Bill assumes correctly that the noise is from the sound card - probably 
from the wire from the jack to the chip: it is even there if nothing is 
connected to the line input. And if the cold wire from the mic is just 
grounded, the noise is still there when recording the hot signal.
>
> Certainly I would agree that use of a better sound card would be advisable.
> Note that he does not say what "measurements" he wants to do. If it is just
> levels then the crappy sound card might do, but even freq response is liable
> to be dominated by his the response of his sound card.
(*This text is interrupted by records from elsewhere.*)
Compound	Space group	Functional	Static permittivity
orthorhombic CuF<sub>2</sub>	Cmce	ML-PBEsol+U	6.38
triclinic Na<sub>2</sub>Mg(NO<sub>3</sub>)<sub>2</sub>·2H<sub>2</sub>O	P-1	ML-r2SCAN and r2SCAN+rVV10	4.98
monoclinic K<sub>3</sub>PuF<sub>7</sub>	Cm	ML-DFT-r2SCAN	6.6
Ge5Te2S8	P-4	ML-r2SCAN and PBEsol+U	8.6
Sn2Mo3O8	R3m	ML-DFT-r2SCAN	14.3
triclinic SrSc<sub>2</sub>(SO<sub>3</sub>)<sub>4</sub>	P-1	ML-r2SCANh	9.8
tetragonal LiUO<sub>2</sub>(AsO<sub>4</sub>)·4H<sub>2</sub>O	P4/n	ML-r2SCAN and r2SCAN+rVV10	6.00
triclinic ZnSnF<sub>4</sub>	P-1	ML-DFT-r2SCAN	28.4
CaMgTe2	R32	ML-DFT-r2SCAN	15.4
rhombohedral Fr<sub>4</sub>HgSb<sub>2</sub>	R-3m	ML-r2SCAN and r2SCAN+rVV10	9.0
orthorhombic SrCuPt<sub>2</sub>O<sub>6</sub>	Cmcm	ML-DFT-r2SCAN	10.3
ScFeCu2Si2O9	P2/m	ML-r2SCAN+U and HSE06	10.3
SrCo(TeO4)(OH)	P3m1	ML-r2SCAN and HSE06	11.3
triclinic NiC<sub>7</sub>N<sub>6</sub>O<sub>2</sub>	P-1	ML-r2SCAN+rVV10 and HSE06	3.62
SrGaSbO5	C2/c	ML-r2SCAN+U, with HSE06's ε∞	10.8
pyrochlore Tm<sub>2</sub>Mn<sub>2</sub>O<sub>7</sub>	-	ML-r2SCAN+U and HSE06	19.8
triclinic Lu<sub>5</sub>La<sub>11</sub>O<sub>24</sub>	P1	ML-DFT-r2SCAN	17.1
Li2H6C4Cl2O	R3	ML-DFT-HSE06	3.90
Cs3MnCr2Cl9	C2/c	ML-r2SCAN+U+rVV10 and HSE06	6.9
monoclinic Sb<sub>2</sub>SiSe<sub>5</sub>	C2/m	ML-PBEsol+U	30.0
monoclinic NaAuI<sub>4</sub>	C2/c	ML-r2SCAN+D4	9.3
tetragonal BeCuP<sub>4</sub>	P4<sub>1</sub>	ML-r2SCANh	11.2
monoclinic Ag<sub>2</sub>SiS<sub>3</sub>	Cc	ML-DFT-r2SCAN	9.5
Bi2W3N4O20	P-3	ML-DFT-r2SCAN	20.6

Within ML-r2SCAN with hybrid band edges, amorphous ErGaO3 on Si (remark: a learned potential made the glass; this method failed a lab check; 4f levels left out) is found to have a CBO (barrier for electrons) of 0.70 eV. Within ML-r2SCAN, In15BiTe8Se28 in Cmcm is found to have a valence-band hole effective mass of 1.82 m_0.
Properties predicted by machine learning for materials that may not exist

[ML-r²SCAN] ScMoGaGe3(001) slab [C2]: surface energy γ = 1.36 J/m^2
[an ML model of the study of adsorption in HSE06+D4 (starting from r²SCAN+rVV10's structures)] PSH(10-1) slab [P21/c]: adsorption energy E_ads of CO calculated using HSE06 with the D4 dispersion correction = -0.17 eV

Compound, Symmetry, Method, Average energy of the polar longitudinal-optic modes [meV]
UTiTa2O10, Fddd, ML-r²SCAN, 74.6
MnSiAg2Te2S2, I-42m, ML-r2SCAN+rVV10 and r2SCAN, 27.8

| Compound | Space group | System | Theory | Remark | Result |
|---|---|---|---|---|---|
| LiBeN | P2₁/c | substitutional C impurity at the N site | ML-r2SCAN with HSE06 band edges | further charges may be stable | transition level above valence band (0/-1) 2.01 eV |
| PbZrO₃/NaSbO₃ heterojunction on a (001) SrTiO₃ substrate | - | - | an ML model of a dielectric-dependent hybrid+SOC | this method failed a lab check | hole barrier from the first layer into the second 1.73 eV |
| Mg/ZnSe (110) | - | - | ML-r²SCAN | - | interface energy -1.09 J/m² |
| a-HfO₂–Y₂O₃–Al₂O₃–TiO₂ (72.8 mol% HfO₂, 19.8 mol% Y₂O₃, 3.7 mol% Al₂O₃, 3.7 mol% TiO₂) | - | - | ML-r2SCAN+rVV10 | a learned potential made the glass | formation energy -3.76 eV/atom |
Formula & Space group & System & Functional & Remark & Ionization energy [eV] \\
\hline
TiZrO2S2 & Pmma, orthorhombic & (111) slab & ML-DFT (r2SCAN) & - & 6.4 \\
Hg3SeS2 & Pnma, orthorhombic & (010) slab & ML-r²SCAN+rVV10 & - & 5.6 \\
CsCl-type KF & - & (211) slab & ML-DFT (r2SCAN) & - & 6.1 \\
BaLaScZrO6 & Pc & (110) surface & ML-r²SCAN+rVV10 & - & 5.0 \\
CrSeCl & Pmmn & (001) surface & ML-r²SCAN+rVV10 & - & 6.4 \\
NaCdAs & P4/nmm, tetragonal & (110) slab & ML-r²SCAN+rVV10 & - & 3.8 \\
Sb2AsCl3O3 & Pbca, orthorhombic & (001) slab & ML-r²SCAN+rVV10 & - & 7.1 \\
MnTiO3 & R3c, rhombohedral & (11-20) slab & ML-DFT (r2SCAN) & - & 5.5 \\
Ag2ScBiS4 & I41/a & (114) surface & ML-DFT (r2SCAN) & - & 5.2 \\
AcAl4N5 & I-4 & (120) surface & ML-DFT (r2SCAN) & - & 3.8 \\
Gd3Ti12B3H4O35 & Pbcn, orthorhombic & (021) slab & ML-DFT (r2SCAN) & - & 7.0 \\
Sr3ZnO4 & Cmmm, orthorhombic & (010) slab & ML-DFT (r2SCAN) & - & 3.8 \\
LuInBr6 & Pmn21, orthorhombic & (100) slab & ML-DFT (r2SCAN) & - & 7.4 \\
GaSbScP & Cc, monoclinic & (010) slab & ML-r²SCAN+rVV10 & - & 4.8 \\
BeCN2 & P42/mmc & (100) surface & ML-r²SCAN+rVV10 & - & 6.0 \\
Cd8In7Al8SbO32 & C2/m, monoclinic & (021) slab & ML-DFT (r2SCAN) & - & 5.1 \\
Ca6Ga2O8(NH2)F & C2, monoclinic & (10-1) slab & ML-DFT (r2SCAN) & - & 4.6 \\
orthorhombic SrHfO3 & Pnma, orthorhombic & (100) slab & ML-r²SCAN+rVV10 & - & 6.1 \\
Ba4TeSe3 & R3m & (11-20) surface & ML-r²SCAN+rVV10 & - & 4.4 \\
CsNdTeSe & R3m, rhombohedral & (11-20) slab & ML-DFT (r2SCAN) & 4f levels left out & 4.3 \\
SrZnSbH & P3m1, trigonal & (11-21) slab & ML-DFT (r2SCAN) & - & 4.2 \\
Ag2CdSiSe3S & P1 & (11-1) surface & ML-r²SCAN+rVV10 & - & 5.7 \\
Ca3HfZr3Si6Mo2O29 & P-1, triclinic & (010) slab & ML-DFT (r2SCAN) & - & 7.1 \\
AlIn7Ga7Cl31 & C2 & (100) surface & ML-DFT (r2SCAN) & - & 6.8 \\
LaNbO4 & I41/amd, tetragonal & (001) slab & ML-DFT (r2SCAN) & - & 7.3 \\
Be3AlN3 & P63/mmc & (10-10) surface & ML-DFT (r2SCAN) & - & 5.0 \\
LiLa4Si3HO13 & I-43d, cubic & (211) slab & ML-DFT (r2SCAN) & - & 5.7 \\
Na4AlSi7ON11 & P31 & (0001) surface & ML-DFT (r2SCAN) & - & 3.8 \\
Cu6WO6F6 & R-3, rhombohedral & (0001) slab & ML-r²SCAN+rVV10 & - & 7.1 \\
AgCd2AlSe4 & I-42m, tetragonal & (102) slab & ML-r²SCAN+rVV10 & - & 5.9 \\
Tl2Mg2O5 & C2/m & (001) surface & ML-DFT (r2SCAN) & - & 6.2 \\
ScAsO4 & I41/a & (001) surface & ML-DFT (r2SCAN) & - & 8.2 \\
# Approximate values from a learned model (not calculations)

[ML-r2SCAN+rVV10] C7H6N2O2Ta (Pna21, orthorhombic): hole mass = 6.5 m_e
[ML-r2SCAN] barium mercury aluminum silicide Ba4Hg3Al4Si16 (P-43n, cubic): shear modulus = 44.0 GPa
[ML-r2SCAN+U] As2Ge2O7 (Fd-3m, cubic), T = 300 K: isotopically pure lattice thermal conductivity = 2.20 W/(m K)
[ML-r2SCAN+rVV10] 1L-GeS in contact with CuZn(110): unrelaxed work of separation = 0.93 J/m²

Estimates from a network trained on simulations for real and hypothetical materials:

ML-r2SCAN+rVV10 predicts that a-AgSiS (atomic ratio Ag:Si:S = 16:37:47) (remark: a learned potential made the glass) has a density of 3.27 g/cm³.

Approximate values from a learned model for possibly hypothetical materials

We ran ML-HSE06 with spin–orbit coupling on GaAs0.5Sb0.5/Al0.25Ga0.75As0.8125Sb0.1875 on In0.25Al0.75As(001) (remark: this method failed a lab check) and found that its valence band step from Al₀.₂₅Ga₀.₇₅As₀.₈₁₂₅Sb₀.₁₈₇₅ to GaAs₀.₅Sb₀.₅ is 0.43 eV.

# Values estimated by a neural network for materials that may not exist (not calculations)

ML-r²SCAN gives Sr2IrIn8 in P4/mmm, No. 123 an interband ε2 (1.25 eV) of 46.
I3 K1 in #62 was studied in ML-r²SCAN+rVV10 (remark: without LO-TO splitting), where its ω_max(Γ) equals 157 cm^-1.

a (011)-oriented Cl5 K1 N1 O1 Os1 surface in #11 was studied in ML-r2SCAN, where its surface energy equals 0.07 J/m2.

Ca2 Ge4 Sm3 in #2 was studied in ML-r2SCAN, where its formation energy from the elements equals -0.87 eV/atom.

A vanadium atom occupying an yttrium lattice site in Ag1 Au1 Cu1 Te6 Y3 in #143 was studied in ML-HSE06 (remark: further charges may be stable), where its E(0/−1) - E_VBM equals 0.18 eV.

K3 O8 Ta2 Y1 in #1 was studied in ML-r2SCAN, where its predicted band gap Eg equals 4.27 eV.

Within ML-HSE06, non-crystalline Al0.72Si0.28O1.36N0.19 (remark: a learned potential made the glass) is found to have a predicted bandgap with tail states of 4.61 eV.

a (10-12)-oriented C3 Cr1 Mo2 surface in #194 was studied in ML-r2SCAN, where its work function equals 4.50 eV.

Within ML-r²SCAN+rVV10, a CaCO3(0001) [R-3c]/MgF2(101) [P4_2/mnm] junction (remark: this method failed a lab check) is found to have a work of separation (WoS) of 0.83 J/m2.

The (110) surface of Nb2HfIn in Fm-3m was studied in ML-r2SCAN, where its work function equals 4.35 eV.

a (010)-oriented S3 Tl2 surface in #9 (from the bulk band edges) was studied in ML-HSE06, where its VBM depth below vacuum equals 4.95 eV.

non-crystalline Ge24Sb23Te53 (at.%) was studied in ML-r²SCAN with HSE06's shift (remark: a learned potential made the glass; this method failed a lab check), where its predicted optical gap E_opt from Tauc extrapolation equals 0.51 eV.

Within ML-r²SCAN+U+rVV10, Br12 Hf2 Ta1 V1 in #43 is found to have an electron effective mass of 6.7 m₀.

Be4 Ga1 Mg1 P5 Sr1 in #156 was studied in ML-r2SCAN, where its formation energy from the elements equals -0.63 eV/atom.

a (221)-oriented C4 Fe1 surface in #127 was studied in ML-r2SCAN, where its work function equals 4.55 eV.

Within ML-r2SCAN, Co4 In3 Mn8 Pt1 in #160 is found to have a ħω_p of 2.96 eV.

Within ML-r2SCAN, ScMnGe in P4/nmm is found to have a shear elastic modulus of 63 GPa.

And noise is almost
> certainly dominated by the sound card.
I know that a better sound card is required - especially for the 
frequency range: the mic goes down to 9Hz, whereas the current sound 
chip goes only to 20Hz.
As I had stated in the initial message, I am interested in the approach 
as an experiment, not for productive use.
However, I like it for several reasons:
- It requires only software, no additional hardware.
- The mic is easily portable because of the integrated, battery-powered 
amp, so it is helpful if any computer can be configured with a few lines 
to use it properly (that word's gonna cause objection, I guess).
- Grounding one line grounds halfs the amplitude as well - in other 
words, subtracting L and R doubles the amplitude, compared to a 
traditional approach.
- It works! With the help of Clemens even in (almost) real-time.


Regards,
Gunnar

>
>
> On Mon, 24 Aug 2015, Ralf Mardorf wrote:
>
>> On Sun, 23 Aug 2015 14:20:46 -0700, Robert M. Riches Jr. wrote:
>>> That solution is to just ground one of the balanced wires and use the
>>> other as signal.
>> This (an unbalanced wiring) is the only sane solution for this kind of
>> setup.
>>
>> Faked balanced input or real balanced input by using a transformer or
>> what ever kind of cheap circuit won't help.
>>
>> After that it's possible to connect this mono signal to the left and
>> right input, no de-coupling and no conversion is needed, but I anyway
>> wouldn't do it. IMO the OP should record the unbalanced signal by the
>> left or right channel only and split it to two mono signals by
>> software, e.g. by jackd connections, assumed it should be needed.
>>
>> However, one issue still remains. Line input is not optimised for
>> microphone output. Btw. I guess integrated consumer audio provides some
>> kind of microphone input. It might be crappy, but likely better than
>> any kind of connection to crappy line inputs.
>>
>> A cheap microphone pre-amp with line output might help when using mobo
>> integrated audio too.
>>
>> For what purpose ever a measurement microphone might be good for, I
>> doubt that usage with an on-board audio device makes much sense.